• TASK STATEMENT:
Of all the entries below, only the lines from the one with "- ordered CuIn0.5Ga0.5O2" up to and including the one with "- KLiTa2O6 (space" are to be duplicated exactly.

• TASK INPUT:

- Opening Delimiter -

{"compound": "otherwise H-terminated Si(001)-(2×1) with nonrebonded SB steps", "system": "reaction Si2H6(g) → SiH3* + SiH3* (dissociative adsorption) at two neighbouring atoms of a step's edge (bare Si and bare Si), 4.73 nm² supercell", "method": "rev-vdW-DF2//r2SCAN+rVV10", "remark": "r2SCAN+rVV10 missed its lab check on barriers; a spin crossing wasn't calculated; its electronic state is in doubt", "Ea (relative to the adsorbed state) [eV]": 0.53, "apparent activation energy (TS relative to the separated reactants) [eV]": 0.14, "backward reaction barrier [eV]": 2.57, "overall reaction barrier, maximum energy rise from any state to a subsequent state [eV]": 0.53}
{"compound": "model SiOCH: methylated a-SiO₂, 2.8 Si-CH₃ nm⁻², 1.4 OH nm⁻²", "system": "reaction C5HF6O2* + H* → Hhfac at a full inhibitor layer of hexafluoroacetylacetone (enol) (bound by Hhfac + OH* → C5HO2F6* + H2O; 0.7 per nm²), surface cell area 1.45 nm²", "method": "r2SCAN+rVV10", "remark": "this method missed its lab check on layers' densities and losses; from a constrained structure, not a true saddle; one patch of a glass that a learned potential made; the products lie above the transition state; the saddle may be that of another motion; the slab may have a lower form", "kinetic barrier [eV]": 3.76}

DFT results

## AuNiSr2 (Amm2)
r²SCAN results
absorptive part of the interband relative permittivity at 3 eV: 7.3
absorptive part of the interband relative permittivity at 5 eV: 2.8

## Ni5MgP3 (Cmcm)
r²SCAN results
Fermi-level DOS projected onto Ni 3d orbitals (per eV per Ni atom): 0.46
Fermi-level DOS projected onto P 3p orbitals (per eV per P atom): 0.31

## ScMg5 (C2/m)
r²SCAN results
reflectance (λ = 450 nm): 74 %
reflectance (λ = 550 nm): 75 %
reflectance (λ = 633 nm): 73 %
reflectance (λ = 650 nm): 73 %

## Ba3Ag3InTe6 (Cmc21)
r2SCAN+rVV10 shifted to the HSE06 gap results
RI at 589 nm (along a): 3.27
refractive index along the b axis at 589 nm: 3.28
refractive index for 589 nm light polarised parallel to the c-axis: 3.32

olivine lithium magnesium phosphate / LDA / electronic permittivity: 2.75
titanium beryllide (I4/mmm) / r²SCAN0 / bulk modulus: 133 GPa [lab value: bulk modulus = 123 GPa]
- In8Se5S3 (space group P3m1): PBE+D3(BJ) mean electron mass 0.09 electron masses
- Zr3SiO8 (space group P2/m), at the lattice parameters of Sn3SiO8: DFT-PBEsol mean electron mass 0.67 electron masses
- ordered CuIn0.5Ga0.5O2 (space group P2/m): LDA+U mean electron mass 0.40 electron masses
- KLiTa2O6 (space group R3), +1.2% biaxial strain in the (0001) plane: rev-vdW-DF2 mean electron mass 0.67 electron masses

- Closing Delimiter -
- Opening Delimiter -

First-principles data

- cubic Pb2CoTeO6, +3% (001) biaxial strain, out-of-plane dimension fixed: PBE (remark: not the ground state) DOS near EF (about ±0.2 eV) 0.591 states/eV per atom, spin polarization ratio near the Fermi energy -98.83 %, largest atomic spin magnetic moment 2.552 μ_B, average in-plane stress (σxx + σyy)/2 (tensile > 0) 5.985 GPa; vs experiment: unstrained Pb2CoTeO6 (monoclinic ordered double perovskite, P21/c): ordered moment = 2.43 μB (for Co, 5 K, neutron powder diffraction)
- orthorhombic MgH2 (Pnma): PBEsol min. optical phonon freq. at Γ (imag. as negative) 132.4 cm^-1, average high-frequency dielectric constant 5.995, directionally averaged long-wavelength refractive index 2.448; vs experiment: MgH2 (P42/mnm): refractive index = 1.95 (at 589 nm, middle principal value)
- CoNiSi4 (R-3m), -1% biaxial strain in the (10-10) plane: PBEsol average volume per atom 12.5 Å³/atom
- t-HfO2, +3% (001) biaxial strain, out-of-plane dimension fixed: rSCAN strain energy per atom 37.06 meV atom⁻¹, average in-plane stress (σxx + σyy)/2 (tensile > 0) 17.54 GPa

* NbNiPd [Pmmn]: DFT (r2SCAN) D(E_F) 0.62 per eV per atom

- Closing Delimiter -

• EXPECTED OUTPUT:
- ordered CuIn0.5Ga0.5O2 (space group P2/m): LDA+U mean electron mass 0.40 electron masses
- KLiTa2O6 (space group R3), +1.2% biaxial strain in the (0001) plane: rev-vdW-DF2 mean electron mass 0.67 electron masses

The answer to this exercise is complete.